Roubini had a strange fear inspiring article in which he fears U.S. debt will result in either inflation or default, but it is not true, in my opinion, that debt equals inflation.  Inflation expectations are high and may be growing although we are presently in a deflationary situation.  However, in my opinion, there is the risk of inflation as the Fed exits from its $2.3 trillion balance sheet by selling mortgage backed assets after all liquidity programs have ceased.  It has tried very hard to increase U.S. banks capital ratios and liquidity at the expense of long term continued high unemployment.  This will be a very difficult balancing and timing act that may go in spurts as the Fed adjusts to market response.  As long as the Fed continues low rates, it cannot begin an exit and sell assets.  I think Bill Mitchell would agree with me.

Bank analyst Meredith Whitney is steadfast in her opinion there will be a double dip in housing and that banks are "under-reserved".

AIG Q1 profit was $1.21 per share or $1.45 billion net.  Just one week ago it drew down another $2.2 billion from the New York Fed loan facility for a total net loan of $21.6 billion plua $5.8 billion in interest and fees.

According to the Fed, banks have tightened credit card terms and loan standards for small businesses which is tightening credit and restraining the economy, although consumer and business demand for laons has declined.

Consumer spending is up as savings is going down.  Savings are being spent.  U. S. personal income was up .3% in March, but spending was up .6%.  This is not sustainable without jobs and income growth.

ISM U.S. service sector index was flat at 55.4 for April and march; employment was down to 49.5 from 49.8.

ISM manufacturing index was up to 60.4 from 59.6; new orders were up to 65.7 from 61.5; inventory was down to 49.4 from 55.3; production was up to 66.9 from 61.1; customer inventory was down to 33.0 from 39.0; prices were up to 78.0 from 75.0.

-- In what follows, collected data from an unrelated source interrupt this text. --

Relaxed surfaces of Co2Be (I4/mcm)

Miller indices refer to the conventional cell with roughly a = 5.2 Å, c = 4.2 Å. A slab's termination, or an adsorbate's site, needn't be the most stable one. Unless it was free, the lattice is the bulk crystal's, which may come from another functional.

A (211) slab (12 Be and 24 Co atoms, net moment 38.5 μB), relaxed in r2SCAN:
36
Lattice="4.2287 0 0 -1.0741 6.5957 0 0 0 25.1934" pbc="T T F"
Be 1.655 4.4 6.922
Co 0.538 0.63 7.301
Co 2.589 2.39 7.592
Co -0.524 4.803 7.639
Be 0.464 2.826 7.764
Co 1.557 6.376 7.863
Be 3.74 1.307 9.063
Co 1.611 4.278 9.168
Co 1.588 1.696 9.597
Co -0.549 5.988 9.571
Co 3.667 3.368 9.814
Be 1.563 6.367 10.063
Be 0.554 4.829 11.079
Co 3.758 1.247 11.271
Co 1.592 2.938 11.533
Co 2.65 5.218 11.643
Co 1.54 0.306 11.903
Be -0.526 3.308 12.06
Be 2.651 1.801 13.134
Co 0.586 4.803 13.29
Co 2.63 6.487 13.55
Co 0.533 2.171 13.66
Co 2.596 3.862 13.922
Be 1.572 0.28 14.114
Be -0.511 5.338 15.13
Co 2.687 1.741 15.379
Co 0.538 3.413 15.596
Co 1.601 5.717 15.622
Co 0.514 0.831 16.025
Be 2.614 3.802 16.13
Co -0.506 5.328 17.331
Be 1.662 2.283 17.43
Co 2.65 0.306 17.555
Co 3.766 2.719 17.601
Co 1.588 4.478 17.893
Be 0.471 0.709 18.271

A (112) slab (12 Be and 24 Co atoms, net moment 38.4 μB), relaxed in r2SCAN:
36
Lattice="4.2287 0 0 0 7.3308 0 0 0 24.3095" pbc="T T F"
Co 0.358 1.833 7.278
Be 1.659 3.686 7.388
Be 1.659 7.31 7.388
Co 3.77 4.303 7.71
Co 3.77 6.693 7.71
Co 2.564 1.833 8.226
Co 1.48 5.498 8.708
Co 0.514 0.66 9.41
Co 0.514 3.005 9.41
Be 2.591 3.706 9.392
Be 2.591 7.29 9.392
Co 3.734 5.498 9.999
Co 2.545 1.833 10.668
Be 3.676 0.007 11.233
Be 3.676 3.658 11.233
Co 1.573 4.351 11.247
Co 1.573 6.645 11.247
Co 0.56 1.833 11.833
Co 3.623 5.498 12.477
Co 2.611 0.686 13.063
Co 2.611 2.98 13.063
Be 0.508 3.673 13.076
Be 0.508 7.324 13.076
Co 1.638 5.498 13.641
Co 0.449 1.833 14.311
Be 1.592 0.04 14.918
Be 1.592 3.625 14.918
Co 3.669 4.326 14.899
Co 3.669 6.67 14.899
Co 2.703 1.833 15.601
Co 1.619 5.498 16.083
Co 0.414 0.638 16.599
Co 0.414 3.028 16.599
Be 2.524 0.021 16.921
Be 2.524 3.644 16.921
Co 3.826 5.498 17.032

A (110) slab (12 Be and 24 Co atoms, net moment 38.6 μB), relaxed in r2SCAN with the first 14 atoms held:
36
Lattice="4.2287 0 0 -0.0226 7.3112 0 0 0 25.0162" pbc="T T F"
Co 3.692 2.742 10.675
Co 1.566 6.397 10.675
Be 0.526 0.914 11.355
Be 1.577 2.742 11.355
Be 2.629 4.569 11.355
Be 3.68 6.397 11.355
Co 2.64 0.914 12.034
Co 0.514 4.569 12.034
Co 0.463 2.166 13.187
Co 2.692 3.317 13.187
Co 2.566 5.822 13.187
Co 0.566 6.973 13.187
Co 2.64 0.914 14.341
Co 0.514 4.569 14.341
Co 2.639 0.914 7.325
Be 0.524 0.916 7.525
Be 1.409 2.816 7.588
Be 3.847 6.328 7.585
Be 2.636 4.567 7.658
Co 3.575 2.719 8.398
Co 1.681 6.416 8.392
Co 3.686 0.325 9.495
Co 1.591 1.501 9.494
Co 1.525 3.98 9.483
Co 3.737 5.162 9.484
Be 0.499 0.949 15.034
Be 1.581 2.736 15.049
Be 2.656 4.537 15.024
Be 3.684 6.402 14.981
Co 1.57 6.404 15.649
Co 3.699 2.74 15.997
Co 1.564 3.999 16.839
Co 3.755 5.192 16.831
Co 3.672 0.226 16.855
Co 1.601 1.494 16.858
Co 1.615 6.353 17.855

A (332) slab (20 Be and 40 Co atoms, net moment 62.8 μB), relaxed in r2SCAN:
60
Lattice="7.3112 0 0 0 7.3308 0 0 0 23.6525" pbc="T T F"
Be 4.503 0.112 6.931
Be 4.503 3.553 6.931
Co 1.042 4.345 7.181
Co 5.755 5.498 7.192
Co 1.042 6.651 7.181
Co 3.344 5.498 7.267
Be 6.425 0.174 7.909
Be 6.425 3.491 7.909
Co 0.594 1.833 7.977
Co 2.766 0.652 8.146
Co 2.766 3.013 8.146
Co 5.045 1.833 8.23
Co 4.596 4.303 9.129
Co 4.596 6.693 9.129
Be 0.884 0.028 9.188
Be 0.884 3.637 9.188
Co 2.167 5.498 9.21
Co 6.978 5.498 9.154
Co 6.362 0.672 10.203
Co 6.362 2.993 10.203
Be 2.726 0.024 10.259
Co 3.971 1.833 10.273
Be 2.726 3.642 10.259
Co 1.428 1.833 10.352
Co 5.838 5.498 11.175
Be 4.559 3.68 11.307
Co 0.883 4.34 11.273
Co 3.321 5.498 11.342
Co 0.883 6.656 11.273
Be 4.559 7.316 11.307
Be 6.362 0.015 12.345
Co 0.289 1.833 12.311
Be 6.362 3.65 12.345
Co 2.727 0.675 12.379
Co 2.727 2.991 12.379
Co 5.083 1.833 12.478
Co 2.182 5.498 13.301
Be 0.884 3.689 13.393
Co 4.559 4.338 13.449
Co 6.95 5.498 13.38
Co 4.559 6.659 13.449
Be 0.884 7.307 13.393
Co 1.443 1.833 14.442
Co 6.325 0.638 14.524
Co 3.943 1.833 14.498
Co 6.325 3.028 14.524
Be 2.726 3.693 14.465
Be 2.726 7.303 14.465
Co 5.876 5.498 15.422
Co 0.844 4.318 15.506
Co 0.844 6.679 15.506
Be 4.497 3.839 15.744
Co 3.016 5.498 15.675
Be 4.497 7.157 15.744
Co 0.266 1.833 16.386
Co 2.568 0.68 16.472
Co 5.166 1.833 16.461
Co 2.568 2.985 16.472
Be 6.418 3.778 16.721
Be 6.418 7.218 16.721

A (101) slab (8 Be and 16 Co atoms, net moment 25.6 μB), relaxed in r2SCAN:
24
Lattice="4.2287 0 0 -1.0515 4.0958 0 0 0 26.076" pbc="T T F"
Co 0.768 1.775 7.174
Be -0.561 3.591 7.164
Co 2.65 0.218 7.621
Co 2.671 2.301 8.661
Be 0.541 2.93 8.935
Co 0.426 0.667 9.212
Co 2.689 0.148 10.315
Be 1.564 2.038 10.57
Co -0.535 2.677 10.875
Co 0.526 0.63 11.929
Be 2.644 1.253 12.213
Co 1.512 3.138 12.519
Co -0.483 2.625 13.557
Be 3.665 0.413 13.863
Co 1.554 1.037 14.147
Co 1.564 3.086 15.202
Be -0.535 3.724 15.506
Co 3.62 1.519 15.761
Co 1.654 1 16.864
Be 0.487 2.832 17.141
Co 2.587 3.461 17.415
Co 3.659 1.449 18.455
Be 1.59 2.171 18.912
Co 0.261 3.987 18.902

A (001) slab (10 Be and 20 Co atoms, net moment 32 μB), relaxed in r2SCAN with the first 12 atoms held:
30
Lattice="5.1837 0 0 0 5.1837 0 0 0 23.5091" pbc="T T F"
Co 1.776 0.816 10.173
Co 4.368 1.776 10.173
Co 0.816 3.408 10.173
Co 3.408 4.368 10.173
Be 0 0 11.227
Be 2.592 2.592 11.227
Co 3.408 0.816 12.282
Co 0.816 1.776 12.282
Co 4.368 3.408 12.282
Co 1.776 4.368 12.282
Be 0 0 13.336
Be 2.592 2.592 13.336
Be 0 0 7.013
Be 2.592 2.592 7.013
Co 3.423 0.831 8.093
Co 0.831 1.76 8.093
Co 4.352 3.423 8.093
Co 1.76 4.352 8.093
Be 0 0 9.099
Be 2.592 2.592 9.099
Co 1.779 0.813 14.406
Co 4.37 1.779 14.406
Co 0.813 3.405 14.406
Co 3.405 4.37 14.406
Be 0 0 15.467
Be 2.592 2.592 15.467
Co 3.417 0.825 16.423
Co 0.825 1.767 16.423
Co 4.359 3.417 16.423
Co 1.767 4.359 16.423

A (111) slab (32 Be and 64 Co atoms, net moment 102.3 μB), relaxed in r2SCAN:
96
Lattice="7.3308 0 0 0 11.1752 0 0 0 25.0861" pbc="T T F"
Co 0.651 7.814 7.177
Co 3.015 7.814 7.177
Be 0.055 5.645 7.505
Be 3.61 5.645 7.505
Be 3.773 11.066 7.547
Be 7.224 11.066 7.547
Co 1.833 9.938 7.674
Co 5.498 4.478 7.802
Co 5.498 6.949 7.872
Co 1.833 1.123 8.022
Co 0.647 3.648 8.409
Co 3.018 3.648 8.409
Co 4.341 9.176 8.501
Co 6.655 9.176 8.501
Co 1.833 5.818 8.822
Co 5.498 0.201 8.929
Be 3.805 1.596 8.852
Be 7.191 1.596 8.852
Be 0.034 7.132 9.087
Be 3.631 7.132 9.087
Co 5.498 2.82 9.348
Co 1.833 8.379 9.343
Co 4.311 5.166 9.756
Co 6.685 5.166 9.756
Co 0.643 10.78 9.751
Co 3.022 10.78 9.751
Co 1.833 1.898 10.212
Co 5.498 7.473 10.292
Be 0.036 3.136 10.427
Be 3.629 3.136 10.427
Be 0.001 8.725 10.525
Be 3.664 8.725 10.525
Co 1.833 4.396 10.676
Co 5.498 9.946 10.725
Co 4.338 1.155 11.101
Co 6.658 1.155 11.101
Co 0.68 6.742 11.161
Co 2.986 6.742 11.161
Co 5.498 3.494 11.656
Co 1.833 9.102 11.71
Be 3.672 4.741 11.856
Be 7.324 4.741 11.856
Be 0.001 10.341 11.879
Be 3.664 10.341 11.879
Co 1.833 0.41 11.989
Co 5.498 5.988 12.04
Co 0.68 2.751 12.501
Co 2.985 2.751 12.501
Co 4.346 8.356 12.585
Co 6.651 8.356 12.585
Co 1.833 5.119 13.046
Co 5.498 10.697 13.097
Be 3.667 0.766 13.207
Be 7.33 0.766 13.207
Be 0.007 6.365 13.23
Be 3.658 6.365 13.23
Co 5.498 2.004 13.377
Co 1.833 7.613 13.43
Co 4.345 4.364 13.925
Co 6.651 4.364 13.925
Co 0.673 9.952 13.985
Co 2.993 9.952 13.985
Co 1.833 1.161 14.362
Co 5.498 6.711 14.411
Be 3.667 2.381 14.561
Be 7.329 2.381 14.561
Be 3.702 7.971 14.66
Be 7.294 7.971 14.66
Co 1.833 3.634 14.794
Co 5.498 9.209 14.874
Co 4.309 0.326 15.335
Co 6.687 0.326 15.335
Co 0.645 5.94 15.33
Co 3.02 5.94 15.33
Co 5.498 2.728 15.743
Co 1.833 8.287 15.739
Be 3.699 3.975 15.999
Be 7.297 3.975 15.999
Be 0.14 9.511 16.234
Be 3.526 9.511 16.234
Co 1.833 10.906 16.157
Co 5.498 5.289 16.264
Co 0.676 1.931 16.585
Co 2.99 1.931 16.585
Co 4.313 7.459 16.677
Co 6.684 7.459 16.677
Co 5.498 9.984 17.064
Co 1.833 4.157 17.214
Co 1.833 6.629 17.285
Co 5.498 1.169 17.412
Be 0.107 0.041 17.539
Be 3.558 0.041 17.539
Be 3.721 5.462 17.582
Be 7.275 5.462 17.582
Co 4.316 3.293 17.909
Co 6.68 3.293 17.909

A (312) slab (16 Be and 32 Co atoms, net moment 51.4 μB), relaxed in r2SCAN:
48
Lattice="4.2287 0 0 -0.0226 10.3535 0 0 0 24.0383" pbc="T T F"
Co 2.556 2.578 7.198
Co 0.535 1.017 7.252
Be 0.426 3.278 7.343
Be 2.698 8.47 7.374
Co 2.638 0.215 7.954
Co 0.524 9.016 8.004
Co 1.649 4.845 8.398
Co 3.651 6.63 8.382
Be 1.525 7.099 8.526
Be 3.739 1.974 8.856
Co 3.687 4.145 9.144
Co 1.592 2.471 9.289
Co 2.662 8.792 9.611
Co 0.53 0.192 9.684
Be 0.571 5.845 10.046
Be 2.644 0.661 10.11
Co 0.492 8.032 10.419
Co 2.642 6.332 10.503
Co 1.586 4.07 10.939
Co 3.762 2.351 11.01
Be 3.691 4.546 11.337
Be 1.597 9.726 11.412
Co 1.542 1.552 11.812
Co 3.694 10.218 11.89
Co 2.637 7.935 12.149
Co 0.584 6.248 12.226
Be 0.506 8.427 12.626
Be 2.663 3.253 12.701
Co 2.592 5.448 13.028
Co 0.539 3.73 13.1
Co 3.712 1.468 13.535
Co 1.611 10.121 13.619
Be 3.711 7.138 13.928
Be 1.555 1.955 13.992
Co 1.596 7.607 14.355
Co 3.67 9.361 14.428
Co 0.533 5.329 14.75
Co 2.667 3.655 14.894
Be 2.616 5.826 15.183
Be 0.601 0.701 15.513
Co 0.477 2.955 15.64
Co 2.703 1.17 15.656
Co 1.579 9.137 16.035
Co 3.716 7.585 16.085
Be 1.7 4.522 16.696
Be 3.634 9.684 16.664
Co 3.799 5.222 16.84
Co 1.591 6.783 16.786

A (310) slab (14 Be and 28 Co atoms, net moment 45.5 μB), relaxed in r2SCAN:
42
Lattice="4.2174 0 0 -2.1087 8.1961 0 0 0 24.4627" pbc="T T F"
Be 1.034 1.607 7.139
Be 3.184 1.607 7.139
Co 2.109 5.094 7.141
Co 2.109 7.729 7.23
Co 0 3.59 7.621
Co 0 6.286 7.687
Co 2.109 0.257 8.56
Co 2.109 2.913 8.599
Be -1.053 4.888 9.038
Be 1.053 4.888 9.038
Co 0 1.412 9.151
Co 2.109 6.822 9.257
Co 0 3.447 10.307
Co 0 6.231 10.47
Be 1.064 0.007 10.557
Be 3.153 0.007 10.557
Co 2.109 1.954 10.746
Co 2.109 4.726 10.948
Co 2.109 6.786 11.948
Co 0 1.355 11.953
Be 1.062 3.278 12.231
Be 3.155 3.278 12.231
Co 0 5.202 12.51
Co 0 7.967 12.515
Co 2.109 1.831 13.514
Co 2.109 4.603 13.717
Be -1.064 6.549 13.906
Be 1.064 6.549 13.906
Co 0 0.326 13.993
Co 0 3.11 14.156
Co 0 7.931 15.206
Co 0 5.145 15.312
Be 1.053 1.669 15.424
Be 3.164 1.669 15.424
Co 2.109 3.644 15.863
Co 2.109 6.3 15.903
Co 0 0.271 16.775
Co 0 2.967 16.842
Co 0 7.024 17.233
Co 2.109 1.463 17.322
Be -1.034 4.95 17.324
Be 1.034 4.95 17.324

A (321) slab (16 Be and 32 Co atoms, net moment 51.2 μB), relaxed in r2SCAN with the first 18 atoms held:
48
Lattice="4.2287 0 0 1.0289 9.8466 0 0 0 24.7803" pbc="T T F"
Co 4.743 7.223 10.916
Be 1.577 5.274 10.966
Co 3.766 0.036 11.092
Co 2.566 8.815 11.521
Be 0.526 3.577 11.647
Co 1.589 1.628 11.697
Be 3.703 1.881 12.327
Co 2.64 3.83 12.277
Co 2.692 6.49 12.453
Co 4.692 5.422 12.881
Be 2.651 0.184 13.007
Co 4.743 8.082 13.058
Co 0.537 0.437 13.638
Be 2.629 8.334 13.688
Co 0.589 3.097 13.814
Co 2.589 2.029 14.242
Co 2.64 4.689 14.418
Be 1.577 6.638 14.368
Co 0.644 0.28 7.198
Be 1.62 3.978 7.457
Co 3.696 9.11 7.522
Co 2.564 1.906 7.752
Be 0.445 2.313 8.034
Co 3.666 4.247 8.253
Co 3.704 6.798 8.395
Co 1.524 5.713 8.788
Co 1.551 8.275 8.759
Be 3.724 0.508 8.961
Co 1.57 0.775 9.554
Be 3.675 8.65 9.61
Co 1.606 3.435 9.658
Co 3.646 2.389 10.124
Be 2.61 6.979 10.277
Co 3.692 5.041 10.374
Co 3.696 6.897 14.918
Be 4.709 4.939 15.005
Co 3.697 9.571 15.191
Co 1.553 8.458 15.633
Co 0.536 1.242 15.81
Be 3.76 3.194 15.864
Co 1.628 3.593 16.213
Co 1.6 6.138 16.494
Be 2.585 1.589 16.567
Co 3.692 5.186 16.885
Co 3.72 7.638 17.062
Be 2.642 9.656 17.307
Co 4.762 9.682 17.392
Be 1.636 7.804 17.872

U.S. factory orders were up 1.3% in March and February was revised up to 1.3% from .6%.

GM sales were up 6.4% April vs year ago.
Ford  was up 24.7%.
Toyota was up 24.4%.
Hyundai was up 30%.
Chrysler was up 25%.

According to a Hewitt study, retirees will need 15.7 times final annual salary with 4.7 times coming from Social Security and only 18% will have that.  On average workers accumulate 13.3 times annual salary leaving 2.4 times as a shortage.  Defined Benefit participants are likely to have 74% of needs.

Consumer borrowing was up 1% annualized for March ($1.95 billion).

Canada's finance minister, Jim Flaherty, said high unemployment and fears of a renewed credit crunch could harm economic recovery and there is need to be cautious.

German retail sales were down 2.4% in March but up 2.7% vs year ago.

Producer prices in the eurozone were up .6% in March and up .9% vs year ago.

Brazil's industrial output was up 2.8% in March.

China's National Bureau of Statistics sees 9% growth and a 4% increase in consumer prices.

Indian consumer prices are projected to rise 7.5%.

Australian retail sales were up .3% in March (expected .8%) after dropping 1.2% in February.

German industrial output was up 4% in March for its biggest gain in ten months.

The Federal reserve FOMC policy makers have agreed to sell some of its $1.1 trillion MBS assets but remain divided on timing and extent as too soon and/or too much too fast will hurt recovery.

Australia increase interest rates by 25 basis points to 4.5% for the sixth time in seven months.

Moody's placed Portugal on review pending a credit downgrade.

ECB held its interest rate to 1%.

Spanish GDP was up .1% in Q1 (first in six quarters) and it is seen as exit from recession by some.  I prefer to see two successive quarters and, if Spain adopts a EU austerity program, it will go back into recession.

Vanguard ETFs are now commission free at Vanguard.

GMAC changed its name to Ally Financial.  2010 Q1 profit is $162 million vs <$675 million> year ago.  Its troubled mortgage unit --- Residential Capital --- had a $110 million profit.

Two money losing airlines (United and Continental) will merge.

Pending U.S. existing home sales were up 5.3% in March and February was revised up to 8.3%.

U.S. personal bankruptcies were up 15% in April.

Freddie Mac Q1 was <$6.7 billion> and wants another $10.6 billion from the U. S. Treasury.